I feel that if you use what you know and put it together then you can creatively combat this problem and make a competitive and fun robot.

I agree saying that it makes it more of a challenge and that’s why it’s there. If you know how vex goes, a lot of things do not seem possible at first until someone else does it. Not meaning they can carry more than one cone legally but by being so fast and efficient it’ll seem like it would not matter.

It might end up like NbN, where the GDC forced us the choose the best option for scoring instead of the easiest. I think flywheels ended up much better at scoring balls than a lift ever could.

I agree that a limit to 1 cone is a little too restrictive.

If you got rid of NbN’s possession limit, that wouldn’t be the case.

At first I was really disappointed that SG9 excited and was planning to start a similar thread, but the more I think about it the more I agree that more capacity would go too quickly and be too focused on hoarding.
I really would still rather see a limit of 2-3, but it doesn’t ruin the game for me anymore.

That would quickly turn into Recycle Rush

If there was no possession limit in NbN then the field would be cleared 15 seconds into driver control every match. I think that the one cone possession limit will actually make the game a lot more interesting.

I was just stating that lifts would be the better options without a possession or expansion limit.

That is true, but it would have made the game a lot worse.

Probably. I’m not debating that.

I foreThe possession limit is to encourage people getting a goal and making a means of carrying it around. Unfortunately the mobile goals are in places that you need to knock a cone out of the way first.

I foresee an amalgam of team 62 and 44 robots from two different seasons. I think that will be the design to beat.
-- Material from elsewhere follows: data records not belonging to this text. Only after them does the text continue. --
Machine-learning estimates for materials that may not exist (not simulated directly).

With ML-r2SCAN on a learned potential's paths, we obtain for Hg interstitial migration in BaHg2O2 [I41/amd, tetragonal] (ion charge: 1, path: the easiest) a migration barrier of 0.22 eV.
Calculations on a (20-21) slab of PdIn [P63/mmc, hexagonal] with ML-r²SCAN yield a surface energy of 1.05 J/m².
Calculations on amorphous Si96B4 oxynitride with 5% N with ML-r2SCAN+rVV10 (remark: a learned potential made the glass) yield a formation energy of -2.83 eV/atom.
Calculations on BaMoO3F2 [P-1, triclinic] with ML-r²SCAN yield a static permittivity of 12.2.
Calculations on a (10-11) slab of SrSb2O6 [P-31m, trigonal] with ML-r²SCAN yield a surface energy of 0.99 J/m².
With ML-r2SCAN+rVV10 with HSE06 band edges, we obtain for a missing Rb atom in RbLiNpSe3 [Cmcm, orthorhombic] (in the growth that favours it most) (remark: further charges may be stable) a formation energy with Fermi level in mid gap of 0.49 eV.
With ML-r2SCAN+rVV10 with HSE06 band edges, we obtain for V on Hg's site in HgSe [P3221] (remark: further charges may be stable) a transition level above valence band (+1/0) of 0.91 eV.
With ML-HSE06+SOC, we obtain for the Ge0.75Si0.25/Ge0.25Si0.75 heterojunction (substrate: Si0.875Sn0.125(001)) (remark: this method failed a lab check) a hole barrier from the first layer into the second of 0.35 eV.
Calculations on Mo2ReIr2B3 [P3m1, trigonal] with ML-r²SCAN yield a plasma frequency of 4.66 eV.
With ML-r²SCAN, we obtain for AgNb on amorphous ZrO2 (remark: a learned potential made the glass; this method failed a lab check) an effective work function of 3.91 eV.
Calculations on a chromium(110)/Ca-terminated calcium stannate (010) stack with ML-r2SCAN+rVV10 with HSE06 band edges yield an electron barrier of 0.13 eV.
With ML-optB86b-vdW, we obtain for CeFeC2 [Amm2, orthorhombic] an energy of formation of -0.26 eV per atom.
Calculations on a (0001) slab of Zr12Au4O9Sb6 [P-31m, trigonal] with ML-r²SCAN yield a surface energy of 0.34 J/m².
Calculations on O vacancy in Tl3In3Bi2O9 [R3m] (in the growth that favours it most) with ML-r2SCAN with HSE06 band edges (remark: further charges may be stable) yield a formation energy with Fermi level in mid gap of 0.63 eV.
With ML-r²SCAN, we obtain for Hf6Nb6V2ZnCoAg2 [Cmmm, orthorhombic] an estimated band gap of 0.00 eV.
Calculations on Ta3Cu2TeO [P4/nmm, tetragonal] with ML-r²SCAN yield a resistivity at 300 K of 61 μΩ cm.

Yup, that’s exactly what I’ve been thinking aswell.

I assume you are referring to this autonomous jaw-dropper from team 62:

Which game and aspect of team 44 do you have in mind?

Pretty sure he means

In terms of moving weighted movable goals.

For me, personally, I don’t get caught up in what I think the game should be. Engineering is solving problems given the constraints at hand. The GDC has given us the problem and the constraints. I realize that this exercise in making the case against SG9 is just speculation. But the game rules are NOT going to change, no matter how hard some may want that to happen. Good Luck and have fun.

I agree. There is a lot of wasted intellectual energy going into this exercise. As the say: the rules are the rules!

so I posted this, but it got double posted, then I deleted the first post but now both posts are gone, so take 2!

I don’t think SG9 is designed to limit the amount cones a robot carries/controls, it’s designed to limit how the cones are carried and controlled. think about it, every year there’s some sort of challenge that you don’t need to overcome to play the game but is designed so that you have to overcome to be competitive at a higher level. Last season it was hanging (though in the end that ended up only being good for skills IMO), before that, lifting, before that the skyrise. This year you have to drag heaving mobile goals around the field to control more than 1 cone at a time. It’s something that you don’t have to do to play the game or even be competitive early season, but I think once we get later into the season it will be important.